Avoiding the madness of crowds

January 27, 2021
1 min
Joseph Fiorica
Global Equity Strategist
Aerial view of large crowd crossing road in Latin America

Retail traders have driven certain stocks sharply higher in recent days. Amid the euphoria, we stress the case for long-term investment based on fundamentals rather than sentiment.

Anyone looking just at index level returns in the past week may be unaware that a small pocket of the market has succumbed to chaos. A horde of internet traders has taken aim at favored shorts among the hedge fund community, rallying countless retail investors and wealthy celebrity tweeters to their cause. If this sounds hyperbolic, it is not. But this episode is also unlikely to have long-term consequences for broader equity markets. Fundamentals-based investing has time on its side. 

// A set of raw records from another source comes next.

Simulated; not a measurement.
{"formula": "HfMn6Ge6", "space_group": "P6/mmm", "property": "dilute substitutional solute", "of": {"solute": "Zr"}, "method": {"name": "r²SCAN supercell, relaxed in a fixed cell and corrected for its strain", "program": "dft", "known_error": "In pure non-magnetic metals, plain r²SCAN missed 22 measured heats of solution by 0.13 eV on average and up to 0.5, 32 changes of volume by 0.6 Å³ and up to 3.8, with transition metals' the worst, and 18 bindings with a vacancy by 0.07 eV and up to 0.2, and all three heats at saturation were 0.3 to 0.7 eV too high; no compound was checked; no magnet was checked in this functional."}, "notes": ["One atom of Zr took the place of one of Hf or Ge or Mn in an antiferromagnetic supercell of 104 atoms that repeats every 10.2 Å, and the atoms were relaxed in the fixed cell. Each of five unlike sites was calculated.", "An element's sites are numbered in the order in which the structure lists them.", "The values leave out spin–orbit coupling.", "The remaining notes are on the crystal's structure and ground state.", "r²SCAN can give a metal moments that are too large, or that the real one lacks, and can choose the wrong order."], "values": {"replaces": "Hf", "heat_of_solution_from_its_element_eV": -1.91, "chemical_potential_of_the_replaced_atom_for_that_heat_from_its_element_eV": -1.59, "heat_of_solution_at_saturation_eV": -0.04, "change_of_volume_Å3_per_solute_atom": 1.3}, "structure": {"cell": {"a": 5.092, "c": 8.13}, "sites": [["Hf", "1a", 0, 0, 0], ["Mn", "6i", 0.5, 0, 0.2492], ["Ge", "2c", "1/3", "2/3", 0], ["Ge", "2d", "1/3", "2/3", 0.5], ["Ge", "2e", 0, 0, 0.3387]], "relaxed_in": "r²SCAN", "starting_structure": "a calculated one from the Materials Project"}, "ground_state": {"method": "r²SCAN", "program": "dft", "energy_above_hull_meV_per_atom": 6, "magnetic_order": "antiferromagnetic"}, "notes_on_the_results": {"notes": ["Its heat of solution on Hf is −1.91 eV, counted from ω-Zr (space group P6/mmm, lower in r²SCAN than its usual form), so dissolving it gives off heat. That is for the growth of the host that favours the solute most, with a chemical potential, counted from the element at 0 K, of −1.59 eV for Hf, in equilibrium with elemental Ge, solid Mn₅Ge₃ from the Materials Project and solid HfMnGe from the Materials Project. The heat would be −0.14 eV on Ge3, 0.54 eV on Mn, 0.71 eV on Ge2 and 2.28 eV on Ge1, in the growth that favours each. At saturation the heat on Hf is −0.04 eV, with chemical potentials, counted from the elements at 0 K, of −1.88 eV for Zr and −1.59 eV for Hf, in equilibrium with elemental Ge, solid Mn₅Ge₃ from the Materials Project, solid HfMnGe from the Materials Project and solid ZrGe₂ from the Materials Project. With little or no cost even then, it may dissolve far beyond the dilute limit, or form a compound that isn't listed.", "With the Zr on Hf, relaxing moves the nearest atoms: 8 Ge by under 0.01 Å; 12 Mn by under 0.01 Å. The Zr stays on the site, and as nearest neighbours has 8 Ge at 2.76 to 2.94 Å and 12 Mn at 3.26 Å. By the cell's stress and the host's bulk modulus, each atom of Zr would swell the crystal by 1.3 Å³, or 9% of a mean atom's volume. The Zr has next to no moment.", "On Ge3 the Zr would change the volume by +9.4 Å³, ends 0.56 Å off the site, has a moment of 0.20 μB, and has 7 Ge at 2.56 to 3.03 Å and 6 Mn at 2.90 Å. On Mn it would change the volume by +16.3 Å³, has a moment of 0.27 μB, and has 4 Mn at 2.60 Å and 6 Ge at 2.65 to 2.77 Å. On Ge2 it would change the volume by +8.7 Å³, has a moment of 0.28 μB, and has 6 Mn at 2.63 Å and 3 Ge at 2.88 Å. On Ge1 it would change the volume by +13.0 Å³, has next to no moment, and has 6 Mn at 2.61 Å, 3 Ge at 2.81 Å and 3 Hf at 3.06 Å.", "No site between the atoms was calculated. Each cell was relaxed again after the Zr had been pushed 0.3 Å off its place, so that no symmetry could hold it. That gained no more than 0.02 eV. A lower form may still have been missed. Zero-point motion and the entropy of vibrations are left out."]}, "run_times": {"this_property": ["Choice of a supercell: 2 s on 16 vCPUs (AMD EPYC).", "r²SCAN single point (26 atoms, 576 k-points, spin-polarised): 2.2 min on 4 vCPUs (AMD EPYC 9R45).", "r²SCAN single point, 16 runs (spin-polarised): from 61 s (26 atoms, 576 k-points) to 11 min (104 atoms, 144 k-points) on 16 vCPUs (AMD EPYC), summing to 61 min.", "r²SCAN single point (104 atoms, 144 k-points, spin-polarised): 10 min on 32 vCPUs (Intel Xeon).", "r²SCAN relaxation in a fixed cell, 15 runs (104 atoms, 18 k-points, spin-polarised): from 2.6 min (4 steps) to 14 min (8 steps) on 16 vCPUs (AMD EPYC), summing to 94 min.", "Together these used 47 vCPU-hours.", "Its runs, timed or not, include those on the perfect crystal, but not any shared ones behind its elements' energies and its competing phases."]}}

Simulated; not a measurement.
{"reaction": "TiI4 + BH3 → TiHI3 + BH2I", "what": "Exchange of ligands in the gas: I on Ti changes places with H on the B of BH3.", "about": "One reaction of two uncharged molecules in the gas. The first is a precursor for atomic layer or chemical vapour deposition, a fragment of one or the product of its earlier exchanges, and the other a co-reactant, etchant, by-product or radical that it may meet. Such reactions run where doses overlap, and are only analogues of those on a surface. The reaction was listed by rule, so the same pair may react faster in another way, and its molecules may never have been made. Each is taken as a monomer, though some, such as BH3 and many of Al's, dimerise. Formulas show which atoms are joined, and no multiple bonds.", "method": {"program": "PySCF 2.15.1, in Gaussian basis sets with density fitting. Elements beyond Kr have scalar-relativistic core potentials, and lighter ones no relativity.", "search": "The learned potential OrbMol-v2 searched each molecule's shapes, conformers and spins. It sought the path from random guesses with the bonds half made, and by drawing the free molecules together, and followed each saddle down on both sides. Isomers of one complex are taken to interconvert freely.", "structures": "The lowest few forms of each molecule and the lowest path's saddles were relaxed in ωB97X-D3(BJ), in def2-TZVP with def2-SVP on C and H. So were that path's intermediates, and the reactants' complex and the deepest one where the potential binds them by over 34 kJ/mol, in one whole spin. That functional also gave the harmonic vibrations (by finite differences), the dipoles, the Hirshfeld charges and the Mayer bond orders.", "energies": "Single points on those structures in def2-TZVPD, with no counterpoise correction. ωB97M-V is the main method, and each molecule has the spin that is lowest in it. Open shells are unrestricted, and so is a singlet saddle or d complex where ωB97X-D3(BJ) finds that lower. Those states were tested for stability only in that functional, from which the others start. r²SCAN has no exact exchange, and usually puts barriers too low. Spin–orbit coupling is left out, but for the levels of free O, OH and halogen atoms, which are from separate first-order PBE0 runs in our DFT code.", "CCSD(T)": "On restricted Hartree–Fock orbitals with a frozen core, in def2-TZVPP, plus MP2's change on going to def2-QZVPP. It isn't extrapolated to a complete basis. Transition metals' outer s and p shells, and the d shells of Ga to Br and In to I, are correlated in these valence bases with no counterpoise correction, which overbinds their saddles and complexes (by 9 to 26 kJ/mol, or 16 to 39%, in three tests in MP2).", "thermal_terms": "Ideal gases at 1 bar, of rigid rotors with unscaled harmonic vibrations, each in one conformer. The entropy of modes under about 100 cm⁻¹ is damped by Grimme's formula. All the methods share these terms.", "rates": "Transition-state theory from the free reactants over each saddle, with Eckart's tunnelling. That is in series with their meeting, as hard spheres 5 Å across, and with the products' parting, by detailed balance with such a meeting (or for a single product, with its falling apart at kT/h). They're forward rates, in the limit of high pressure, with any complex in a steady state. An error of 10 kJ/mol changes one eightfold at 300 °C. The shared entropies' error can be tenfold too, and isn't in the spread."}, "known_errors": ["Against measurements on small molecules, ωB97M-V missed three of our five marks. Its reaction enthalpies are off by 7 kJ/mol on average (8%) in 27 cases with no transition metal, which passed, and by 20 (24%) in 14 with one, which missed. Its 16 rates of abstraction are off threefold on average, which passed. Its 12 other rates are off twentyfold, and their changes between like cases by 106%, which missed. The worst are its only two of transition metals: Ti(NMe2)4 with NH3 is ten million times too slow, for no known reason, and Fe(CO)4 with H2, which changes spin, 20,000 times too fast. Its 20 activation energies are off by 7 kJ/mol (42%), which missed. In that order CCSD(T), which lacks that Ti case, is off by 6%, 16%, elevenfold, eightfold and 21%. Four more cases have no calculated rate. Nearly all the rates are of silanes and germanes, and none is of Mo, W, Ru, Rh or Ir, nor of an exchange between centres, a silylation, an addition to an oxo or a transfer of O.", "In 47 random cases with a rate, most of them small, a separate search from other random starts gave one over ten times higher in 1 (2%), by 300,000 times, and over ten times lower in 2."], "molecules": {"TiI4": {"spin": "singlet", "reacting_bonds": ["Ti–I 2.49 Å, order 1.33"], "charges_e": ["Ti +0.17"], "dipole_D": 0.0, "symmetry_number": 12}, "BH3": {"spin": "singlet", "reacting_bonds": ["B–H 1.20 Å, order 0.98"], "charges_e": ["B +0.18"], "dipole_D": 0.0, "symmetry_number": 6}, "TiHI3": {"spin": "singlet", "reacting_bonds": ["Ti–H 1.65 Å, order 0.97"], "charges_e": ["Ti +0.24"], "dipole_D": 0.35, "symmetry_number": 3}, "BH2I": {"spin": "singlet", "reacting_bonds": ["B–I 2.10 Å, order 1.36"], "charges_e": ["B +0.12"], "dipole_D": 0.52, "symmetry_number": 2}}, "reaction_enthalpy_at_298_K_kJ_mol": {"ωB97M-V": 83.3, "PBE0-D3(BJ)": 97.1, "r²SCAN-D4": 102.9, "CCSD(T)": 104.5, "range": "21.2 kJ/mol, 22% of their mean size", "signs": "agree"}, "of_which_zero_point_kJ_mol": -1.5, "reaction_entropy_at_298_K_J_mol_K": 40.7, "ωB97M-V_reaction_free_energy_at_1_bar_kJ_mol": {"100 °C": 67.5, "200 °C": 62.6, "300 °C": 57.4, "400 °C": 52.2}, "paths": [{"whole_spin": "singlet", "tries": 64, "path": "The lowest found. A lower one may exist.", "stages": [{"no_barrier": "On the potential the free reactants can fall together into an intermediate with both the old and the new bonds with no barrier. ωB97X-D3(BJ) single points at 17 places on that approach, from +3 to -62 kJ/mol over those molecules in their lowest spins, show none over 4 kJ/mol, though one between two of them wouldn't show, and that functional and basis tend to bind more than ωB97M-V does."}, {"no_barrier": "On the potential the free products can fall together into an intermediate with both the old and the new bonds with no barrier. ωB97X-D3(BJ) single points at 24 places on that approach, from +1 to -207 kJ/mol over those molecules in their lowest spins, show none over 4 kJ/mol, though one between two of them wouldn't show, and that functional and basis tend to bind more than ωB97M-V does."}], "lowest_complexes_found": [{"what": "an intermediate with both the old and the new bonds", "enthalpy_over_the_free_reactants_at_298_K_kJ_mol": {"ωB97M-V": -69.1, "PBE0-D3(BJ)": -88.9, "r²SCAN-D4": -73.2, "range": "19.8 kJ/mol, 26% of their mean size", "signs": "agree"}, "entropy_at_298_K_J_mol_K": -138.5, "parting": ["Ti–I 2.79 Å, order 0.59", "B–H 1.25 Å, order 0.69"], "forming": ["Ti–H 1.95 Å, order 0.26", "B–I 2.24 Å, order 0.84"], "other_bonds_between_the_two": ["Ti–B 2.23 Å, order 0.51", "Ti–H 1.95 Å, order 0.26"], "charge_on_the_first_reactants_atoms_e": 0.12}]}], "rates": {"no_saddle": "The methods enter only by the reaction's free energy, so their agreement says nothing of the rate's error.", "°C": [100, 200, 300, 400], "log10_rate_constant_cm3_per_molecule_and_s": {"ωB97M-V": [-19.1, -16.5, -14.8, -13.6], "PBE0-D3(BJ)": [-21.1, -18.1, -16.1, -14.7], "r²SCAN-D4": [-21.9, -18.7, -16.6, -15.1], "CCSD(T)": [-22.1, -18.9, -16.7, -15.2], "range": [3.0, 2.4, 1.9, 1.6]}, "ωB97M-V_log10_chance_per_collision": [-9.9, -7.4, -5.7, -4.5], "ωB97M-V_limited_at_300_°C_by": "the products' parting, so this is only a ceiling, and the need to line up can make the real rate far lower"}, "notes_on_the_results": {"doubts": ["TiI4 didn't converge in PW6B95-D3(BJ)."]}, "run_times": ["search over shapes, conformers and spins, with the learned potential OrbMol-v2, 4 runs (4 to 5 atoms): 11 to 17 s each on 4 vCPUs (AMD EPYC).", "ωB97X-D3(BJ) relaxations and vibrations, and single points in four functionals, in PySCF, 2 runs (5 atoms): 229 to 1,523 s each on 8 vCPUs (AMD EPYC, Intel Xeon).", "ωB97X-D3(BJ) relaxations and vibrations, and single points in four functionals, in PySCF, 2 runs (4 atoms): 14 to 46 s each on 4 vCPUs (AMD EPYC).", "search for a reaction's path, with the learned potential OrbMol-v2 (9 atoms): 144 s on 16 vCPUs (AMD EPYC).", "ωB97X-D3(BJ) single points along a path, in PySCF, 2 runs (9 atoms): 431 to 561 s each on 8 vCPUs (AMD EPYC, Intel Xeon).", "ωB97X-D3(BJ) relaxation of a complex, its vibrations, and single points in four functionals, in PySCF (9 atoms): 1,569 s on 8 vCPUs (AMD EPYC).", "CCSD(T) in a triple-zeta basis, and MP2 in that and a quadruple-zeta one, in PySCF, 2 runs (5 atoms): 695 to 2,501 s each on 16 vCPUs (AMD EPYC, Intel Xeon).", "CCSD(T) in a triple-zeta basis, and MP2 in that and a quadruple-zeta one, in PySCF, 2 runs (4 atoms): 5 to 20 s each on 4 vCPUs (AMD EPYC)."]}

{"material": "P4/nmm WO₃(001) on Fdd2 TiP₂S₆(100)", "family": "junctions of semiconductors and insulators", "design": {"substrate": "TiP2S6", "film": "WO3", "fit": 1}, "method": "One abrupt interface between two stoichiometric slabs in vacuum, at 0 K, with the film strained to the substrate. Indices are on the axes of each space group's standard setting. Each crystal was relaxed beforehand in r²SCAN+rVV10 in VASP. The learned potential PET-MAD ranked its faces and endings, and with D3 chose the arrangement, and but for magnetic metals and some other magnets set the film's thinning and inner displacements and each slab's far face, which DFT holds as they are. r²SCAN+rVV10 in our DFT code (PAW, 480 eV, dipole correction) relaxed up to 6 Å on each side of the interface, and the same atoms of each slab alone, for up to three pairs of endings. The values are those of the pair with the highest work of separation less the cost of its two cuts, which is the potential's less what the bare slabs gain in DFT. Band edges are those of the unstrained bulk crystals in HSE06, plus any spin–orbit shift from r²SCAN in VASP, lined up by the atoms' potentials in each slab's middle, and followed to the interface along any field there.", "check_against_measurements": {"summary": "The valence offsets were compared with published measurements on 103 pairs, whatever face was measured, and the conduction offsets on 40, many of them derived from measured gaps. They were 0.91 and 0.93 eV off (root mean square). Half of the valence offsets were within 0.38 eV, but 19 missed by over 1 eV, and the worst by 3.9 eV. Sorted afterwards, those with a face that is said to be made neutral by a partly filled plane, or with a warning of a field, did no better than predicting no change, and those with a gap of over 6 eV were about 1.2 eV off. The work and the dipole are unchecked. About a fifth of the library was added after this comparison: most of its magnets, ordered alloys and semimetals, every crystal of over 24 atoms, and those with Pr, Nd or a noble gas.", "properties": {"valence offset": {"bar": "missed, with a mean error in a change of 0.92 eV, against a bar of 0.35 and 1.76 for predicting no change", "least_change_taken_as_resolved": "0.95 eV"}, "conduction offset": {"bar": "missed, with a mean error in a change of 0.70 eV, against a bar of 0.35 and 1.42 for predicting no change", "least_change_taken_as_resolved": "0.95 eV"}}}, "known_limit": "Our DFT code often warns that a k-mesh, which is shifted off Γ, lacks the crystal's symmetry. For 107 bulk crystals with that warning, the HSE06 gaps were within 0.1 eV of VASP's. Its effect on the slabs is untested.", "warnings": ["Nothing tests how far the two crystals would react in time, or whether this interface could be grown. Other faces, endings or oxygen contents can give very different values."], "caution": "Some of these results are doubtful; see the notes after them.", "substrate": {"formula": "TiP2S6", "space_group": "Fdd2", "lattice_lengths_A": [7.633, 11.07, 21.064], "face": "(100)", "cells_in_the_ending": 1, "outer_planes_before_relaxing": "S₂, P at 1.2 Å, TiS₄ at 2.0 Å, P₂ at 3.0 Å (the cut goes through a plane of TiS₆, and leaves it partly filled, with S₂)", "on_the_relaxed_bare_face": "each element's outermost atom lies at a depth of 0.0 Å for S, 1.1 Å for P and 2.2 Å for Ti", "hse06_gap_eV": 2.33, "r2scan_rvv10_gap_without_spin_orbit_coupling_eV": 1.57, "spin_orbit_coupling_included": false, "bare_ionisation_energy_eV": 7.03, "bare_electron_affinity_eV": 4.71}, "film": {"formula": "WO3", "space_group": "P4/nmm", "lattice_lengths_A": [5.302, 5.302, 3.92], "face": "(001)", "cells_in_the_ending": 1, "outer_planes_before_relaxing": "O, WO₄ at 2.0 Å, W at 2.3 Å (the cut goes through a plane of O₂, and leaves it partly filled, with O)", "on_the_relaxed_bare_face": "each element's outermost atom lies at a depth of 0.0 Å for O and 1.7 Å for W", "note": "The lattice lengths are the unstrained crystal's, and the bare levels the strained film's.", "hse06_gap_eV": 1.66, "r2scan_rvv10_gap_without_spin_orbit_coupling_eV": 0.94, "spin_orbit_coupling_included": true, "bare_ionisation_energy_eV": 8.45, "bare_electron_affinity_eV": 6.78}, "fit": "4 cells of WO₃(001) on 1 of TiP₂S₆(100), with [010] along [010], in 116.6 Å² and 282 atoms; the film is strained by +4.4% and −0.7% in the plane and −2.4% along its normal", "values": {"valence_offset_eV": -0.88, "conduction_offset_eV": -1.54, "work_of_separation_J_per_m2": 0.23, "shortest_distance_across_A": 1.61, "interface_dipole_eV": 0.53, "alignment": "staggered (type II), with the lower conduction edge in WO₃ and the higher valence edge in TiP₂S₆"}, "standard_errors": {"valence_offset_eV": 0.05, "conduction_offset_eV": 0.05, 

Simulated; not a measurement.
{"formula": "BiP3O9", "space_group": "P2_1/c", "property": "Bader charges", "method": {"name": "r²SCAN, with Bader's analysis of the density", "program": "our DFT code", "known_error": "In our tests on over 100 crystals, our DFT code's and VASP's mean charges of an element differed by 0.01 e in the median, and by about 0.3 e at most, in perchlorates, where our DFT code's match a calculation with all the electrons."}, "notes": ["Sites are numbered by element in the order of the structure's list, and are given only where an element's atoms differ by 0.05 e or more.", "A Bader charge is not an oxidation state: in a salt it's usually smaller, and in an alloy it also counts how the atoms share the space.", "Our own script averages the atoms' charges, and gives any maximum of the density on a bond between two like atoms of a non-metal or metalloid to those atoms.", "The values leave out spin–orbit coupling.", "The remaining notes are on the crystal's structure and ground state.", "With spin–orbit coupling a gap in r²SCAN is usually too narrow, so it needn't be nearer the real one than the gap without."], "caution": "The crystal's structure or ground state is in some doubt; see the notes after the results.", "structure": {"cell": {"a": 7.19, "b": 6.946, "c": 13.769, "beta": 93.43}, "sites": [["Bi", "4e", 0.242, 0.1366, 0.0677], ["P", "4e", 0.234, 0.6859, 0.3637], ["P", "4e", 0.2939, 0.1023, 0.3235], ["P", "4e", 0.2943, 0.6079, 0.1588], ["O", "4e", 0.0869, 0.6113, 0.4273], ["O", "4e", 0.189, 0.5946, 0.8428], ["O", "4e", 0.1978, 0.5866, 0.2602], ["O", "4e", 0.207, 0.0343, 0.5886], ["O", "4e", 0.2162, 0.1786, 0.228], ["O", "4e", 0.2838, 0.2312, 0.4083], ["O", "4e", 0.2981, 0.6863, 0.6307], ["O", "4e", 0.4299, 0.6596, 0.4032], ["O", "4e", 0.4991, 0.5302, 0.1898]], "relaxed_in": "r²SCAN", "starting_structure": "a measured one from the Crystallography Open Database"}, "values": {"mean_charges_e": {"Bi": 2.26, "P": 3.89, "O": -1.55}, "charges_of_unlike_sites_e": {"O1": -1.51, "O2": -1.61, "O3": -1.6, "O4": -1.5, "O5": -1.51, "O6": -1.53, "O7": -1.54, "O8": -1.53, "O9": -1.62}, "mean_basin_volumes_Å3": {"Bi": 17.1, "P": 2.9, "O": 16.1}}, "ground_state": {"method": "r²SCAN", "program": "our DFT code", "energy_above_hull_meV_per_atom": 0, "magnetic_order": "none"}, "notes_on_the_results": {"notes": ["The remaining notes are on the crystal's structure and ground state.", "The ground state's band edges weren't searched for again with spin–orbit coupling, so its gap with that may be too wide.", "Without spin–orbit coupling, a wide gap in r²SCAN of an oxide of Bi is typically within about 10% of the measured edge of absorption."]}, "run_times": {"this_property": ["Our DFT code, r²SCAN single point with Bader charges (52 atoms, 64 k-points): 41 s on 16 vCPUs (AMD EPYC)."]}}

Last June, shares of bankrupt rental car company Hertz rallied over 500% in a week, as a group of investors bid up the stock despite clear fundamentals pointing to the company’s ultimate demise. The euphoria did not last. Hertz’ insolvency ultimately prevailed over the speculators. This month’s craze was initially concentrated in a select few companies, namely GameStop, a video game retailer, Blackberry, a former leading cellphone manufacturer now more focused on software and security, and AMC, the troubled movie theater chain. All three names characterize a broader group of publically-listed firms with large institutional short bases, but which have for months been favorite long positions among retail traders active on popular investing-focused internet forums.